April 15, 2021

Lenders Close to Agreement on Greek Aid

International lenders are very close to wrapping up talks with Greece to unlock a further €8.1 billion in loans, though more efforts are required from Athens to overhaul its economy, the European Union’s top economic official said Sunday, a day before euro zone finance ministers meet to decide on the aid.

Athens has been in talks with inspectors from the Union, the European Central Bank and the International Monetary Fund, otherwise known as the troika, since last Monday to discuss progress on overhauls agreed as part of its €240 billion, or $308 billion, bailout.

“We are very close to a staff-level agreement,” Olli Rehn, the E.U. commissioner for economic and monetary affairs, said, referring to the talks between international lenders and Greek officials.
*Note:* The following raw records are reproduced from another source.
Compound	System	Theory	Remark	Result
GaAs/Ge(110) heterojunction with Mg replacing an interfacial Ge atom	1.46×10¹⁴ cm⁻²	HSE06	-	ΔE vs. main interface site (Ge site, Ge interior) 0.42 eV; energy change on moving the impurity from the main interface site to a substitutional site in the first germanium atomic layer 0.00 eV
S in place of Si at the interface of SiO2 on Si(111), abrupt model	1.95×10¹⁴ per cm²	r2SCAN	another sort of site lies lower; energies inside the oxide are probably several eV too high; a lone dopant may differ; an idealized interface; this method failed its lab check	ΔE vs. main interface site (Si site, Si interior) 0.69 eV; relative energy ΔE (Si site, Si atomic layer 6, main interface site = 0) 0.66 eV; energy at the substitutional site in the third Si atomic layer relative to the main interface site 0.67 eV; energy at the substitutional site in the second Si atomic layer relative to the main interface site 0.00 eV; energy change on moving the impurity from the main interface site to a substitutional site in the first silicon atomic layer 0.85 eV; E(X_O, interface) − E(X, main interface site) -1.68 eV
Mo_Co at the CoSi2(001)/Si(001) interface with 0.5 ML Co	1.69×10¹⁴ cm⁻²	r2SCAN	another sort of site lies lower; the contact is strongly strained; a lone dopant may differ; an idealized interface; this method failed its lab check	energy of an interstitial in bulk Si relative to the main interface site 1.88 eV; energy of the Co-site substitutional defect in the first atomic layer on the CoSi2 side, relative to the primary interface site 0.00 eV; ΔE vs. main interface site (Co site, 3rd atomic layer of CoSi2) 0.19 eV; ΔE (interface interstitial minus main interface site) -1.27 eV; energy for Co-site substitution in the CoSi2 interior with respect to the main interfacial site 0.70 eV; energy of an interstitial in bulk CoSi2 relative to the main interface site -0.32 eV
S in place of Ge at the interface of NiGe(001) on Ge(001)	1.03×10¹⁴ per cm²	r2SCAN	the contact is strongly strained; an idealized interface; this method failed its lab check	substitutional impurity energy on the germanium site in the second atomic plane of NiGe, referenced to the principal interface site 0.00 eV; energy for Ge-site substitution in the NiGe interior with respect to the main interfacial site 0.90 eV
substitutional C impurity (Ge or Si site) at the Si0.75Ge0.25-on-Si(001) interface	1.69×10¹⁴ cm⁻²	r2SCAN	the alloy is an ordered stand-in	ΔE vs. main interface site (Si site, Si interior) 0.04 eV; relative energy ΔE (Si site, Si atomic layer 6, main interface site = 0) 0.04 eV; energy at the substitutional site in the third Si atomic layer relative to the main interface site 0.00 eV; energy at the substitutional site in the second Si atomic layer relative to the main interface site 0.00 eV; energy change on moving the impurity from the main interface site to a substitutional site in the first silicon atomic layer 0.03 eV; energy for Si-site substitution in the Si0.75Ge0.25 interior with respect to the main interfacial site 0.11 eV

“The final decision is for tomorrow,” he said. “The ball is in the Greek court, and it depends on whether Greece is able to deliver the remaining elements of the milestones that have been agreed.”

Greece needs the funds from the €8.1 billion tranche being reviewed to buy back €2.2 billion of its bonds due in August.
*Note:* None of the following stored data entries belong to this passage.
ZnCuRh4O8 (space group F-43m)
functional: MACE-MPA-0 (machine-learned potential)
bulk elastic modulus: 158 GPa

MoZr2TiSi8 (space group #38)
functional: PET-OMAD-S (machine-learned potential)
bulk elastic modulus: 141 GPa

Pb2SnI6 (space group P-3m1)
functional: LDA
bulk elastic modulus: 25 GPa

LiH2AlCO5 (space group Imma)
functional: MACE-MPA-0 (machine-learned potential)
bulk elastic modulus: 74 GPa

Fe4Ni (space group #166)
functional: MEAM (force field)
bulk elastic modulus: 175 GPa
measured: Fe0.8Ni0.2 (alloy, ε (hcp), P63/mmc): bulk modulus = 171.8 GPa (high-pressure phase, extrapolated to zero pressure, diamond-anvil XRD)

GeSnO3 (space group #221), in the GeTiO3 lattice
functional: PBEsol
bulk elastic modulus: 287 GPa

VWN2 (space group #164)
functional: MACE-MPA-0 (machine-learned potential)
bulk elastic modulus: 380 GPa

MgZn4O5 (space group I-4m2)
functional: MACE-MPA-0 (machine-learned potential)
bulk elastic modulus: 127 GPa

rock salt HgTe, rock-salt (B1) input geometry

Bailed out twice by its foreign lenders, Greece relies on foreign aid to stay afloat. Failure to successfully conclude its bailout review, and unlock the funds, could push the country close to bankruptcy once again and possibly reignite the euro zone crisis.

But international officials seemed upbeat on Sunday.

“We made very good progress,” Poul M. Thomsen, head of the I.M.F.’s mission to Greece, told a news conference, adding that he hoped talks would be concluded early Monday before the Eurogroup meeting of finance ministers.

The Greek finance minister, Yannis Stournaras, also said he was optimistic that a deal would come together by Monday morning. Troika officials were to leave Athens on Sunday but were expected remain in contact with Greek officials to nail down the final details.

The €8.1 billion installment is one of the last big cash injections that Greece will receive as part of the €240 billion rescue package, which expires at the end of 2014.

Mr. Rehn reiterated that aid for Greece could be split into installments. Lenders have become increasingly frustrated with Greece’s slow progress on shrinking the civil service and making it more efficient and less corrupt.

Talks with the troika stumbled last week over a missed June deadline to put 12,500 state workers into a “mobility” plan under which they would be transferred or laid off within a year. But an agreement over the issue was reached on Saturday, with the troika reportedly giving Greece a few more months to push through the plan.